By Namrata Kotwani and Ian H. Morrison

Seyfarth Synopsis: On February 26, 2020, the Supreme Court unanimously affirmed the Ninth Circuit’s ruling in Intel Corp. Investment Policy Committee, et al. v. Sulyma. 589 U.S. ___ (2020), holding that plan participants must read plan disclosures to have the “actual knowledge” required to trigger ERISA’s shorter 3-year limitation period for breach of fiduciary duty claims. ERISA’s 3-year statute of limitations is triggered when a plaintiff has “actual knowledge” of the alleged breach (29 U.S.C. § 1113(2)); however, without actual knowledge, a 6-year limitations period applies. The Court found that plan participants who have access to plan disclosures but do not read them cannot be said to have “actual knowledge ” of their contents. This interpretation of “actual knowledge” reduces protections conferred by proper disclosures on diligent fiduciaries, and will raise fact questions in many cases where plaintiffs had access to disclosures that clearly put them on notice of alleged fiduciary breaches.

Plaintiff Christopher Sulyma filed a putative class action in October 2015, alleging that Intel’s investment committee and other plan administrators breached their fiduciary duties by utilizing “alternative investments” that lagged behind high-performing index funds. The Northern District of California granted summary judgment to the committee based on plan disclosures that clearly revealed the disputed investments and were published more than three years before the plaintiff filed suit. The Ninth Circuit reversed the ruling, finding that Sulyma’s deposition testimony that he did not recall reviewing plan disclosures created a dispute of fact as to his “actual knowledge” and precluded summary judgment.
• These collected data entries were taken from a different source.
Nb3NiSi4 (Pm)

Nb3NiSi4 was built from Ti3NiSi4 (Pm; itself made from TiSi by substitution) by replacing Ti by Nb.

We optimised the atoms and lattice with plane-wave PBEsol in VASP, keeping the symmetry. For comparison we relaxed it with the machine-learned potential MACE-MPA-0.

Computing times, on virtual CPUs of a shared server
Method | k-points | One run
PBEsol (VASP) | 8×9×6 | 2.7 min on 4 CPUs
MACE-MPA-0 | n/a | under 1 s on 1 CPU
One run is the wall time to compute the 8-atom cell from scratch, at fixed geometry with those k-points, plus any analysis of its bands, orbitals and charges, which differs between methods.

The density of states is a broadened average over interpolated bands, and can be 20% or more from the value at the Fermi level itself. The properties listed below are for a state with no moment on Ni.

Monoclinic, Pm (No. 6), with a = 4.954 Å, b = 3.713 Å, c = 6.347 Å, β = 98.6°
Si 1b (0.793, 1/2, 0.444), 1a (0.091, 0, 0.531), 1a (0.407, 0, 0.066), 1b (0.703, 1/2, 0.012)
Nb 1b (0.294, 1/2, 0.325), 1a (0.616, 0, 0.702), 1b (0.145, 1/2, 0.822)
Ni 1a (0.950, 0, 0.100)

Formation energy (eV/atom): PBEsol gives −0.507, MACE-MPA-0 gives −0.475
Volume per atom (Å³): PBEsol gives 14.43, MACE-MPA-0 gives 14.60
Bulk modulus (GPa): MACE-MPA-0 gives 196
Density of states at E_F (states/eV per atom): PBEsol gives 0.49

It has no band gap in PBEsol, and the states at the Fermi level are mainly Nb d.

At 0 K, MACE-MPA-0 finds it unstable, with imaginary vibration in a supercell of 64 atoms (down to 35i cm⁻¹).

Affirming the Ninth Circuit, the Supreme Court unanimously found in an opinion authored by Justice Alito that although ERISA does not define “actual knowledge,” it plainly requires awareness of the “relevant facts” provided in the plan’s disclosures. In addition, Congress’s language in ERISA clearly identifies whether a particular statute of limitations is triggered by what a plaintiff actually knows or what he reasonably should know. The language in § 1113(2), however, clearly notes that only a plaintiff’s “actual knowledge” triggers the 3-year limitations period for a fiduciary breach action, rather than what he should have known from disclosures provided to him.

Justice Alito, however, stressed that that a participant’s assertion that he did not know about the disclosed information related to the alleged breach might not be the end of the story. “Actual knowledge” may be proved through inference from circumstantial evidence. For instance, electronic records may show that a plaintiff reviewed plan disclosures and acted in response. If a plaintiff’s denial of knowledge is “blatantly contradicted” by the factual record, the Supreme Court instructed trial courts to act accordingly.

The case provides succor to the plaintiffs’ bar because the Court could have found that mere delivery of plan disclosures triggers the three-year limitations period. While disclosures are not an automatic shield, they form an important part of the defense in most cases. To rebut claims of lack of knowledge, plans may wish to consider adopting electronic procedures to confirm that participants have reviewed disclosures, such as requiring participant acknowledgments.